IR intensity peaks at the Peierls transition in soft lattices

Energetic disorder can suppress the Peierls transition

Charge transfer salts exhibit diverse transition behaviors beyond classical models

Abstract

The first-order transition of the charge-transfer complex TTF-CA (tetrathiafulvalene-chloranil) is both a neutral-ionic and a Peierls transition. In related organic charge transfer complexes, cooling at ambient pressure increases the ionicity $\rho$ in strikingly different ways, and is sometimes accompanied by a dielectric peak, that we relate to lattice stiffness, to structural and energetic disorder, and to the softening of the Peierls mode in the far-IR. The position operator $P$ for systems with periodic boundary conditions makes possible a systematic treatment of electron-phonon interactions in extended donor-acceptor stacks in terms of correlated Peierls-Hubbard models. The IR intensity of the Peierls mode peaks at the Peierls transition at small $\rho < 1/2$ in soft lattices, where the dielectric constant also has a large peak. In dimerized stacks, the IR intensity of totally symmetric, Raman active, molecular vibrations is related to charge fluctuations that modulate site energies. Combination bands of molecular and Peierls modes are identified in regular TTF-CA stacks above Tc.
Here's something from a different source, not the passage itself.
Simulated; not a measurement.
{"subject": "Diffusion of one Ru adatom on two layers of pseudomorphic Ir on Ru(0001)", "series": ["Adatoms on two layers of pseudomorphic Ir on Ru(0001), in which the adatom changes", "Ru adatoms on Ru(0001), with a pseudomorphic cap beneath them, in which the cap changes"], "substrate": "The cell has Ir₃₂Ru₄₈ and one adatom, in 10.79 × 10.79 Å at 60°, and is 24.0 Å high. It was cut from the hcp crystal (a = 2.697 Å in r²SCAN+rVV10, and r²SCAN+rVV10's c/a of 1.577), with close-packed rows along x, and its lowest 32 atoms are held. The added element's arrangement is a chosen model, begun on the sites that continue the metal's own stacking, and wasn't compared with others, such as mixed, clustered or misfitted ones. The clean slab was relaxed in each semilocal method, also from one random shake, which found nothing lower by over 0.02 eV. No other reconstruction was tried, whatever the real face does.", "method": {"r²SCAN+rVV10": "Plane-wave PAW in the DFT code, with a cutoff of 570 eV (the middle of a smooth one), 3 × 3 k-points centred on Γ, Gaussian smearing of 0.15 eV extrapolated to zero, and a dipole correction. Spin is collinear, with a free moment. Each site and saddle is converged to 0.03 eV/Å on DFT's own forces, and each saddle's DFT curvature along its path is negative or nearly zero, unless a doubt says otherwise. Forces had an SCF tolerance of 1e-6 eV an atom, which is looser than the default. Each energy had the default, and the program's search for lower electronic states.", "PBEsol": "Converged in the same way at its own lattice constant (-0.2%), with a cutoff of 420 eV. Its points began at r²SCAN+rVV10's, and it had no search of its own for other sites or paths.", "RPBE": "Converged in the same way at its own lattice constant (+1.4%), with a cutoff of 420 eV. Its points began at r²SCAN+rVV10's, and it had no search of its own for other sites or paths.", "search": "The learned potential PET-MAD-S v1.6.0 and then PET-OMat-S v1.0.0, corrected to this case's 13 r²SCAN+rVV10 points, proposed the structures. From 6 unlike places it found 2 sites and traced 2 paths between sites, and 4 exchanges with one surface atom, of which DFT followed the lowest if it came within about 0.6 eV of the hops. Every energy here is DFT's, but which sites a saddle joins, and the stability of each point in other directions, rest on that corrected potential.", "left_out": "The energies have no zero-point or thermal part, and no spin–orbit coupling. The cell is neutral, and the surface has no defects but those named."}, "known_errors": ["No measurement on a strained, capped, alloyed or partly covered metal was compared. Against 84 (of 87, as 1 gave no value and 2 had not ended) measured barriers on flat faces, mostly of metals, r²SCAN+rVV10's median error is 28% (0.08 eV), more often too high than too low, which misses our mark of 20%. Between cases that share an adatom or a substrate and differ by over 0.1 eV, it has the right order in 159 of 176 pairs, with a mean error of 48% of the mean difference. The measurements have errors too, and those of different laboratories sometimes differ severalfold. On the 64 that all three have, the median errors are 26% in r²SCAN+rVV10, 27% in PBEsol and 19% in RPBE.", "Against 26 measured adsorption energies of metal atoms, nearly all on metals, r²SCAN+rVV10's median error is 26% (0.53 eV; always guessing the measured median gives 15%), and it binds too strongly in 21. That misses our mark of 10%.", "A harder search from other starts, begun on another potential, was made for 23 random cases of this sort (1 slower one had not ended, and may do worse). It changed none of 30 barriers by over 0.03 eV, and 2 more had a value in only one of the searches. Rearranged structures are only met by chance, and it met one over 0.1 eV below the usual search's lowest in 1 of those cases. In one its lowest site was 1.6 eV (20%) higher.", "In 15 random cases on flat metals, two more layers with a finer k-mesh and more vacuum changed barriers by a mean of 0.01 eV (2% of their mean size) and at most 0.03 eV, and adsorption energies by a mean of 0.04 eV (1% or less of their mean size) and at most 0.14 eV. In 1 case the larger cell gave no barrier. In one more the two cells' lowest sites were unlike structures, 2.8 eV apart.", "In 11 random cases on flat metals, a wider cell changed barriers by a mean of 0.01 eV (3% of their mean size) and at most 0.07 eV, and adsorption energies by a mean of 0.04 eV (1% of their mean size) and at most 0.11 eV. In one more the two cells' lowest sites were unlike structures, 1.1 eV apart."], "meanings": "An adsorption energy is from the clean slab and the free atom, and is negative where the atom binds. A barrier for hopping is the highest saddle on the lowest route that was found from the adatom's lowest site to a copy of it, less that site's energy. A structure counts as rearranged, and not as a site, if an atom of the slab has left its place, or if the adatom lies over 2 Å below where it would touch the slab from above (by covalent radii).", "doubts": ["Some of these results are doubtful; see the notes after them."], "energies_eV": {"barrier for hopping, in the easiest direction": {"r²SCAN+rVV10": 0.304, "PBEsol": 0.43, "RPBE": 0.36}, "adsorption energy": {"r²SCAN+rVV10": -5.254, "PBEsol": -5.975, "RPBE": -4.636}}, "agreement_between_methods": ["The barrier for hopping spans 0.126 eV among these 3 methods, or 35% of their mean size.", "The adsorption energy spans 1.339 eV among these 3 methods, or 25% of their mean size.", "They agree on the sign of each energy that more than one of them gives."], "rates_per_second": {"about": "At 25, 100, 250 and 400 °C, for crossing one copy of that saddle from the site that its barrier counts from, by transition-state theory with no tunnelling or recrossing. Every method takes r²SCAN+rVV10's prefactors, which treat the adatom alone, on a held slab, as a quantum harmonic oscillator. The prefactors haven't been checked against measurements, and an error of 0.1 eV in a barrier changes a rate 49-fold at 25 °C and 5.6-fold at 400 °C.", "hopping, in the easiest direction": {"prefactor": "2.7e12, 2.7e12, 2.7e12, 2.7e12 (from vibrations of 3.3, 3.3 and 5.9 THz at the site, and 4.1 and 6.0 THz across the saddle)", "r²SCAN+rVV10": "2.0e7, 2.1e8, 3.2e9, 1.4e10", "PBEsol": "1.5e5, 4.2e6, 1.9e8, 1.6e9", "RPBE": "2.2e6, 3.7e7, 9.2e8, 5.4e9", "fastest_over_slowest": "1.3e2, 50, 16, 8.8"}}, "routes_in_r²SCAN+rVV10": {"barrier for hopping, in the easiest direction": "Routes of this height span the whole plane. On the corrected potential one of them has 2 moves, of 1.6 and 1.6 Å, and advances by (2.7, 0.0) Å."}, "sites_and_saddles_in_r²SCAN+rVV10": {"lowest site": {"place": "an hcp hollow (above an atom of the second layer)", "nearest_neighbours_A": "3 Ir at 2.44", "height_over_the_clean_slab's_outermost_atom_A": 1.84, "most_displaced_atom_of_the_slab": "Ir, by 0.13 Å", "adatom's_Bader_charge_e": 0.34, "adatom's_Hirshfeld_moment_muB": 2.07, "cell's_moment_muB": 2.63, "change_in_the_work_function_eV": -0.8, "atoms_around_the_adatom_A": "Ru 0.00 0.00 0.00; Ir 0.00 -1.67 -1.78; Ir -1.44 0.83 -1.78; Ir 1.44 0.83 -1.78; Ir -2.71 -1.56 -1.85; Ir 0.00 3.13 -1.84; Ir 2.71 -1.56 -1.85; Ir 0.00 0.00 -4.02"}, "saddle of the hop": {"energy_over_the_lowest_site_eV": 0.304, "place": "a bridge", "nearest_neighbours_A": "2 Ir at 2.39", "height_over_the_clean_slab's_outermost_atom_A": 1.9, "most_displaced_atom_of_the_slab": "Ir, by 0.13 Å", "adatom's_Bader_charge_e": 0.37, "adatom's_Hirshfeld_moment_muB": 2.34, "cell's_moment_muB": 3.18, "change_in_the_work_function_eV": -0.83, "rough_curvature_along_the_path_eV_per_A2": -1.27, "adatom's_share_of_that_motion": 0.94, "atoms_around_the_adatom_A": "Ru 0.00 0.00 0.00; Ir 0.68 1.31 -1.88; Ir -0.80 -1.24 -1.88; Ir 1.93 -1.12 -1.83; Ir -2.08 1.20 -1.84; Ir 3.33 1.22 -1.90; Ir 0.61 -3.50 -1.90; Ir -0.75 3.57 -1.91; Ir -3.46 -1.14 -1.91; Ir -0.75 0.43 -4.10"}, "other site 1": {"energy_over_the_lowest_site_eV": 0.138, "place": "an fcc hollow (above no atom of the second layer)", "nearest_neighbours_A": "3 Ir at 2.45", "height_over_the_clean_slab's_outermost_atom_A": 1.91, "most_displaced_atom_of_the_slab": "Ir, by 0.12 Å", "adatom's_Bader_charge_e": 0.36, "adatom's_Hirshfeld_moment_muB": 2.24, "cell's_moment_muB": 3.13, "change_in_the_work_function_eV": -0.84, "atoms_around_the_adatom_A": "Ru 0.00 0.00 0.00; Ir 0.00 1.64 -1.82; Ir -1.42 -0.82 -1.82; Ir 1.42 -0.82 -1.82; Ir 0.00 -3.14 -1.90; Ir -2.72 1.57 -1.90; Ir 2.72 1.57 -1.90"}}, "clean_surface": {"work_function_eV": {"r²SCAN+rVV10": 5.75, "PBEsol": 5.72, "RPBE": 5.44}, "top_layer's_d_band_centre_from_the_Fermi_level_eV": {"r²SCAN+rVV10": {"Ir": -2.33}}}, "free_atom": {"moment_muB": {"r²SCAN+rVV10": 4.0, "PBEsol": 4.0, "RPBE": 4.0}}, "notes_on_the_results": {"doubts": ["For the clean slab, the program warned in r²SCAN+rVV10 that it couldn't rule out a lower magnetic state.", "For the saddle of the hop, the program warned in r²SCAN+rVV10 that it couldn't confirm the electronic state as the lowest.", "The methods give the adatom unlike spins at its lowest site, with 2.1 μB in r²SCAN+rVV10, 0.0 μB in PBEsol and 1.1 μB in RPBE."]}, "run_times": ["r²SCAN+rVV10 relaxation of a bulk metal in the DFT code (2 atoms): 12 s on 8 vCPUs (AMD EPYC).", "r²SCAN+rVV10 relaxation of a clean slab (80 atoms): 1,285 s on 16 vCPUs (AMD EPYC).", "search for sites and paths on the learned potential PET-MAD-S v1.6.0 (81 atoms): 260 s on 8 vCPUs (AMD EPYC).", "r²SCAN+rVV10 single points that steer the search in the DFT code, 3 runs (81 atoms): 201 to 376 s each on 16 vCPUs (AMD EPYC).", "search for sites and paths on the learned potential PET-OMat-S v1.0.0, corrected to the DFT points so far, 3 runs (81 atoms): 67 to 124 s each on 8 vCPUs (AMD EPYC, Intel Xeon).", "r²SCAN+rVV10 points that settle a minimum, and its search for lower states, in the DFT code, 2 runs (81 atoms): 1,097 to 1,294 s each on 16 vCPUs (AMD EPYC, Intel Xeon).", "r²SCAN+rVV10 points that settle a saddle, and its search for lower states, in the DFT code (81 atoms): 3,071 s on 16 vCPUs (AMD EPYC).", "r²SCAN+rVV10 single point of a clean slab, with the search for lower states, in the DFT code (80 atoms): 1,677 s on 16 vCPUs (AMD EPYC).", "r²SCAN+rVV10 states of a free atom in the DFT code (1 atoms): 60 s on 8 vCPUs (AMD EPYC).", "r²SCAN+rVV10 single points for the adatom's vibrations in the DFT code, 2 runs (81 atoms): 1,056 to 1,109 s each on 16 vCPUs (AMD EPYC).", "PBEsol relaxation of a bulk metal in the DFT code (2 atoms): 8 s on 8 vCPUs (AMD EPYC).", "PBEsol relaxation of a clean slab, 2 runs (80 atoms): 23 to 272 s each on 16 vCPUs (AMD EPYC).", "PBEsol single point of a clean slab, with the search for lower states, in the DFT code (80 atoms): 392 s on 16 vCPUs (Intel Xeon).", "PBEsol states of a free atom in the DFT code (1 atoms): 14 s on 8 vCPUs (AMD EPYC).", "PBEsol points that settle a minimum, and its search for lower states, in the DFT code, 2 runs (81 atoms): 601 to 629 s each on 16 vCPUs (AMD EPYC).", "PBEsol points that settle a saddle, and its search for lower states, in the DFT code (81 atoms): 537 s on 16 vCPUs (AMD EPYC).", "RPBE relaxation of a bulk metal in the DFT code (2 atoms): 8 s on 8 vCPUs (AMD EPYC).", "RPBE relaxation of a clean slab, 2 runs (80 atoms): 25 to 384 s each on 16 vCPUs (AMD EPYC).", "RPBE single point of a clean slab, with the search for lower states, in the DFT code (80 atoms): 441 s on 16 vCPUs (AMD EPYC).", "RPBE states of a free atom in the DFT code (1 atoms): 16 s on 8 vCPUs (AMD EPYC).", "RPBE points that settle a minimum, and its search for lower states, in the DFT code, 2 runs (81 atoms): 301 to 512 s each on 16 vCPUs (AMD EPYC, Intel Xeon).", "RPBE points that settle a saddle, and its search for lower states, in the DFT code (81 atoms): 784 s on 16 vCPUs (Intel Xeon)."]}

Energetic disorder can suppress the Peierls transition and rationalize a continuous crossover from small to large $\rho$. The TTF-CA scenario of a neutral-regular to ionic-dimerized transition must be broadened considerably in view of charge transfer salts that dimerize on the neutral side, that become ionic without a structural change, or that show vibrational evidence for dimerization at constant $\rho < 1$.